Groundmass oxide minerals in the Koidu kimberlite dikes, Sierra Leone, West Africa

Abstract

Petrology and oxide mineral chemistry are presented on 5 kimberlite dikes that are classified into three groups: (1) one dike is highly carbonated and highly oxidized (> MH) and is characterised by chlorite+Mn-titanomagnetite+rutile+hematite (after chlorite)+maghemite (after titanomagnetite), with ilmenite and perovskite being absent; (2) three dikes are typified by atoll-textured spinels +phlogopite+euhedral Mn-picroilmenite, of intermediate oxidation state (WM-FMQ) with coexisting deuterically serpentinized olivine+Ni-Fe alloys and magnetite; (3) the remaining dike records an early crystallization event under very low (≤ WM) redox conditions that precipitated anionic-deficient spinels and a Mg-Ti-Cr-wustite-type phase, followed by late stage more oxidizing (=FMQ) Mnpicroilmenite.
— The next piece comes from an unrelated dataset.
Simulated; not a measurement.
{"formula": "Ba3GaAs3", "space_group": "Pnma", "property": "orbital make-up of the electronic states", "method": {"name": "r²SCAN+rVV10, with Löwdin's projections of the states", "program": "our DFT code", "known_error": "In our tests on 61 crystals, our DFT code and VASP agreed within 0.05 eV on a centre and 1 point on a share nine times in ten, but another choice of orbitals often changes a share by 10 to 60% of itself, and typically moves a centre by 0.1 eV, or by 0.3 for an early metal's d and 0.7 for a metal's p."}, "notes": ["Our DFT code projects the states on free atoms' orbitals, made orthogonal by Löwdin's method, and our own script averages over energy, so counts and shares are approximate.", "A shell's centre is the mean energy of the middle 80% of its filled states, over all its element's atoms, and its marks are the means around their 10% and 90% points. Its count includes its share of the bonds, so a formally empty shell has one too.", "Energies are from the valence-band top, and states are counted down to −17 eV. A shell may have gaps between its marks, so its centre is a mean and needn't be a level. Weight in a distant band can pull a mark far out, and the centre too.", "The shares of the highest filled and the lowest empty state are means over any states that are degenerate with them. Those within 0.3 eV can differ, since a flatter band nearby can outweigh that state.", "The rest of the states lies in shells that aren't named, such as most elements' outer s, or in no orbital, as between the atoms. Most metals' empty p shells aren't projected on, so their neighbours' counts and shares take in part of that weight.", "The empty d shell of Ba is projected on for the shares, and not for the counts.", "The d shell of Ba is wide enough to take in part of the neighbours' states, so its weight in the filled states can be too high.", "These states are calculated without spin–orbit coupling, which would split Ba 5p."], "caution": "The crystal's structure or ground state is in some doubt; see the notes after the results.", "structure": {"cell": {"a": 13.37, "b": 19.954, "c": 6.804}, "sites": [["Ba", "4c", 0.0207, 0.25, 0.1626], ["Ba", "4c", 0.2314, 0.25, 0.6863], ["Ba", "8d", 0.0106, 0.0754, 0.7747], ["Ba", "8d", 0.2342, 0.0749, 0.3126], ["Ga", "8d", 0.1275, 0.6649, 0.5174], ["As", "4c", 0.2714, 0.25, 0.2074], ["As", "4c", 0.4769, 0.25, 0.8259], ["As", "8d", 0.0171, 0.5912, 0.7257], ["As", "8d", 0.2401, 0.5922, 0.3091]], "relaxed_in": "r²SCAN+rVV10", "starting_structure": "a measured one from the Crystallography Open Database"}, "values": {"filled_shells": {"Ba 5p": {"electrons_per_atom": 6.0, "centre_eV": -13.19, "lower_mark_eV": -13.5, "upper_mark_eV": -12.5}, "Ga 4s": {"electrons_per_atom": 1.1, "centre_eV": -6.72, "lower_mark_eV": -11.6, "upper_mark_eV": -4.8}, "Ga 4p": {"electrons_per_atom": 2.1, "centre_eV": null, "lower_mark_eV": null, "upper_mark_eV": -1.6}, "As 4s": {"electrons_per_atom": 1.7, "centre_eV": -9.56, "lower_mark_eV": -11.4, "upper_mark_eV": -6.9}, "As 4p": {"electrons_per_atom": 4.5, "centre_eV": -1.35, "lower_mark_eV": -3.8, "upper_mark_eV": -0.3}}, "shares_within_0.3_eV_of_the_valence_band_top_percent": {"As 4p": 82, "Ba 5d": 12, "the rest": 4}, "shares_within_0.3_eV_of_the_conduction_band_bottom_percent": {"Ba 5d": 67, "As 4p": 17, "Ga 4s": 6, "Ga 4p": 2, "As 4s": 1, "the rest": 7}, "shares_of_the_highest_filled_state_percent": {"As 4p": 88, "Ba 5d": 7, "the rest": 4}, "shares_of_the_lowest_empty_state_percent": {"Ba 5d": 65, "As 4p": 19, "Ga 4s": 5, "Ga 4p": 3, "the rest": 8}}, "ground_state": {"method": "r²SCAN+rVV10", "program": "our DFT code", "energy_above_hull_meV_per_atom": 0, "magnetic_order": "none"}, "notes_on_the_results": {"notes": ["Part of Ga 4p lies far down, among the s bands, which pull its lower mark down to −11.5 eV, and can pull its centre too, which comes out at −4.69 eV, so neither is given as a value.", "The highest energy at which Ba 5p holds most of the states is −12.93 eV, and the next band begins 1.80 eV above that.", "The remaining notes are on the crystal's structure and ground state.", "At its size, the gap in r²SCAN+rVV10 is typically 20 to 40% too narrow, by our tests, and can be under half the real one."]}, "run_times": {"this_property": ["Our DFT code, r²SCAN+rVV10 single point with density of states, 2 runs (56 atoms, 45 k-points, 120-point k-mesh for the density of states): 11 min each on 16 vCPUs (AMD EPYC).", "Of these, the runs added for the analysis of the shells (methods run: r²SCAN+rVV10) used 3.0 vCPU-hours.", "Of these, the runs added for the analysis of the band edges (methods run: r²SCAN+rVV10) used 2.9 vCPU-hours.", "A calculation may also rest on runs that weren't added for it."]}}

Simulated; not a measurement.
{"formula": "C16H6CoN10", "space_group": "P2_1/c", "property": "one free layer's structure and bands, and the energy to peel it off the crystal", "method": {"name": "r²SCAN+rVV10, with HSE06 for the gap that is marked so", "program": "dft", "known_error": "Layers with moments or a Hubbard U are all but untested against measurement, and in our tests of r²SCAN+rVV10 on others its exfoliation energies lay within the wide scatter of measurements for three crystals and 35% under the one measurement for a fourth, the gaps of 11 monolayers were on average a fifth narrower than tunnelling spectra give on a substrate (which itself narrows them), and the ionisation energies of three dichalcogenides were within 0.15 eV of the usual values on a substrate, so that with the narrow gaps their affinities came out 0.4 to 0.6 eV too large, while wide-gap BN's ionisation energy was 1.5 eV too small. Those tests were all without HSE06."}, "notes": ["X lies along the layer's a, and Y along its b.", "The layer's values leave out spin–orbit coupling.", "The free layer keeps the order of spins that it has within the crystal, and no other was tried.", "The shortest contact between the crystal's layers is N–H.", "The layer was relaxed with about 14 Å of vacuum between its images, keeping its symmetry, and wasn't tested for distortions or unstable vibrations. Its cell is converged to about 0.3% by its stress, with any steps made between relaxations in fixed cells.", "The space group and the ground state are the bulk crystal's, as are the sizes of the errors in the later notes, though their warnings about the method hold for the layer too.", "The remaining notes are on the crystal's structure and ground state.", "Without a U, the gap in r²SCAN+rVV10 of a compound with moments on an open d shell can be several times too narrow.", "r²SCAN+rVV10 can choose the wrong magnetic order, or give one to a crystal that really has none."], "caution": "Some of these results are doubtful; see the notes after them.", "values": {"exfoliation_energy_meV_per_Å2": 14.2, "exfoliation_energy_meV_per_atom": 26, "layer_band_gap_eV": 1.29, "layer_gap_is_direct": null, "layer_least_direct_gap_eV": 1.34, "layer_least_direct_gap_at": "Γ", "layer_band_gap_hse06_eV": 3.39, "layer_ionisation_energy_eV": 4.86, "layer_electron_affinity_eV": 3.56, "layer_magnetic_order": "antiferromagnetic", "layer_thickness_between_outermost_nuclei_Å": 8.17, "layer_strain_when_freed_percent": {"least": -0.3, "greatest": 1.8}, "layer_spacing_in_the_crystal_Å": 6.66, "shortest_contact_between_layers_Å": 2.46}, "structure": {"free_layer": {"layer_group_in_its_standard_setting": "p2_1/b11", "cell": {"a": 10.989, "b": 11.299, "gamma": 90.0}, "columns": ["element", "x", "y", "height_Å", "moment_within_its_sphere_μB"], "atoms": [["Co", 0.0, 0.5, 0.0, 2.56], ["Co", 0.5, 0.0, 0.0, -2.56], ["C", 0.2583, 0.6482, -3.261, 0.0], ["C", 0.7583, 0.8518, -3.261, 0.0], ["C", 0.165, 0.5973, -2.425, 0.0], ["C", 0.665, 0.9027, -2.425, 0.0], ["C", 0.0539, 0.9328, -1.615, 0.0], ["C", 0.5539, 0.5672, -1.615, 0.0], ["C", 0.4118, 0.4129, -1.279, 0.0], ["C", 0.9118, 0.0871, -1.279, 0.0], ["C", 0.2427, 0.0832, -0.82, 0.0], ["C", 0.7427, 0.4168, -0.82, 0.0], ["C", 0.0203, 0.0301, -0.72, 0.0], ["C", 0.5203, 0.4699, -0.72, 0.0], ["C", 0.1238, 0.1184, -0.608, 0.0], ["C", 0.6238, 0.3816, -0.608, 0.0], ["C", 0.0961, 0.236, -0.359, 0.0], ["C", 0.5961, 0.264, -0.359, 0.0], ["C", 0.4039, 0.736, 0.359, 0.0], ["C", 0.9039, 0.764, 0.359, 0.0], ["C", 0.3762, 0.6184, 0.608, 0.0], ["C", 0.8762, 0.8816, 0.608, 0.0], ["C", 0.4797, 0.5301, 0.72, 0.0], ["C", 0.9797, 0.9699, 0.72, 0.0], ["C", 0.2573, 0.5832, 0.82, 0.0], ["C", 0.7573, 0.9168, 0.82, 0.0], ["C", 0.0882, 0.9129, 1.279, 0.0], ["C", 0.5882, 0.5871, 1.279, 0.0], ["C", 0.4461, 0.4328, 1.615, 0.0], ["C", 0.9461, 0.0672, 1.615, 0.0], ["C", 0.335, 0.0973, 2.425, 0.0], ["C", 0.835, 0.4027, 2.425, 0.0], ["C", 0.2417, 0.1482, 3.261, 0.0], ["C", 0.7417, 0.3518, 3.261, 0.0], ["N", 0.0819, 0.8579, -2.334, 0.0], ["N", 0.5819, 0.6421, -2.334, 0.0], ["N", 0.0922, 0.5562, -1.743, 0.02], ["N", 0.5922, 0.9438, -1.743, -0.02], ["N", 0.3289, 0.3647, -1.728, 0.0], ["N", 0.8289, 0.1353, -1.728, 0.0], ["N", 0.3428, 0.0527, -0.988, -0.02], ["N", 0.8428, 0.4472, -0.988, 0.02], ["N", 0.068, 0.3332, -0.142, 0.02], ["N", 0.568, 0.1668, -0.142, -0.02], ["N", 0.432, 0.8332, 0.142, -0.02], ["N", 0.932, 0.6668, 0.142, 0.02], ["N", 0.1572, 0.5528, 0.988, 0.02], ["N", 0.6572, 0.9473, 0.988, -0.02], ["N", 0.1711, 0.8647, 1.728, 0.0], ["N", 0.6711, 0.6353, 1.728, 0.0], ["N", 0.4078, 0.0562, 1.743, -0.02], ["N", 0.9078, 0.4438, 1.743, 0.02], ["N", 0.4181, 0.3579, 2.334, 0.0], ["N", 0.9181, 0.1421, 2.334, 0.0], ["H", 0.2165, 0.696, -4.087, 0.0], ["H", 0.7165, 0.804, -4.087, 0.0], ["H", 0.3172, 0.5783, -3.642, 0.0], ["H", 0.8172, 0.9217, -3.642, 0.0], ["H", 0.3123, 0.7105, -2.677, 0.0], ["H", 0.8123, 0.7895, -2.677, 0.0], ["H", 0.1877, 0.2105, 2.677, 0.0], ["H", 0.6877, 0.2895, 2.677, 0.0], ["H", 0.1828, 0.0783, 3.642, 0.0], ["H", 0.6828, 0.4217, 3.642, 0.0], ["H", 0.2835, 0.196, 4.087, 0.0], ["H", 0.7835, 0.304, 4.087, 0.0]], "relaxed_in": "r²SCAN+rVV10"}, "bulk_crystal": {"cell": {"a": 7.39, "b": 11.33, "c": 10.795, "beta": 115.68}, "sites": [["Co", "2a", 0, 0, 0], ["C", "4e", 0.0431, 0.2356, 0.4142], ["C", "4e", 0.0889, 0.1191, 0.4008], ["C", "4e", 0.1071, 0.0311, 0.512], ["C", "4e", 0.1324, 0.0852, 0.2939], ["C", "4e", 0.1888, 0.0899, 0.6464], ["C", "4e", 0.2454, 0.5637, 1.0186], ["C", "4e", 0.347, 0.6065, 0.4289], ["C", "4e", 0.4673, 0.6656, 0.3731], ["N", "4e", 0.0077, 0.1673, 0.9307], ["N", "4e", 0.1658, 0.0552, 0.2025], ["N", "4e", 0.2553, 0.1409, 0.749], ["N", "4e", 0.2505, 0.5582, 0.4727], ["N", "4e", 0.3552, 0.637, 1.0217], ["H", "4e", 0.3772, 0.7312, 0.2973], ["H", "4e", 0.4096, 0.2102, 0.0433], ["H", "4e", 0.4711, 0.1021, 0.1744]], "relaxed_in": "r²SCAN+rVV10", "starting_structure": "a measured one from the Crystallography Open Database"}}, "ground_state": {"method": "r²SCAN+rVV10", "program": "dft", "energy_above_hull_meV_per_atom": 440, "magnetic_order": "antiferromagnetic"}, "notes_on_the_results": {"notes": ["The layer's gap comes out indirect, with its valence top at Γ and its conduction bottom at X, but by under 0.1 eV, too little for the method to settle.", "In HSE06, by the DFT code, at the same positions and without spin–orbit coupling, the layer's gap is 3.39 eV. The crystal's gap in HSE06 is 3.44 eV."]}, "run_times": {"this_property": ["r²SCAN+rVV10 single point, 10 runs (66 atoms, spin-polarised): from 41 s (24 k-points) to 55 s (6 k-points, cell with vacuum) on 16 vCPUs (AMD EPYC), summing to 8.2 min.", "r²SCAN+rVV10 relaxation in a fixed cell, 7 runs (66 atoms, spin-polarised): from 90 s (24 k-points, 9 steps) to 3.8 min (6 k-points, cell with vacuum, 15 steps) on 16 vCPUs (AMD EPYC), summing to 15 min.", "r²SCAN+rVV10 single point with band energies, 2 runs (66 atoms, 6 k-points, spin-polarised, cell with vacuum): 2.9 min (bands at 36 k-points) and 3.3 min (bands at 47 k-points) on 16 vCPUs (AMD EPYC).", "HSE06 single point with band energies, 2 runs (66 atoms, spin-polarised): 2.3 min (12 k-points, bands at 4 k-points) and 3.9 min (4 k-points, bands at 2 k-points, cell with vacuum) on 32 vCPUs (AMD EPYC).", "Together these used 11 vCPU-hours."]}}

Spinels are complexly zoned and crystallization trends among the dikes are diverse, underscoring the fact that no single compositional trend, or evolutionary sequence is typical of kimberlites. Ilmenites are euhedral, and criteria for groundmass crystallization are established. Extraordinarily high MnO (max 17 wt%) contents and high geikielite (62 mole%) concentrations expand the ilmenite field typically assigned to that of kimberlites. Zirconium, Nb and Cr are present in concentrations of 0.5–3 wt% (as oxides) in ilmenite. These highly incompatible elements, along with Mn, are concentrated in late stage melt fractions. The high pyrophanite contents, which are more typical of silicic alkali suites, are accompanied by phlogopite in the Koidu dikes. Objective evaluations of kimberlite-carbonatite relations, as outlined in the literature, cannot be made based on the oxide mineral group. Much of the compositional data for oxides in kimberlites are on mantle-derived xenolith suites and are not from oxides derived from the crystallization of kimberlitic melts. Assessments of the fO2's of kimberlites have considerable potential in evaluating diamond survival through redox reactions. Manganese-rich (+Nb, Zr, Cr) ilmenites are typical of many kimberlites and should be considered in the suite of index minerals employed in prospecting.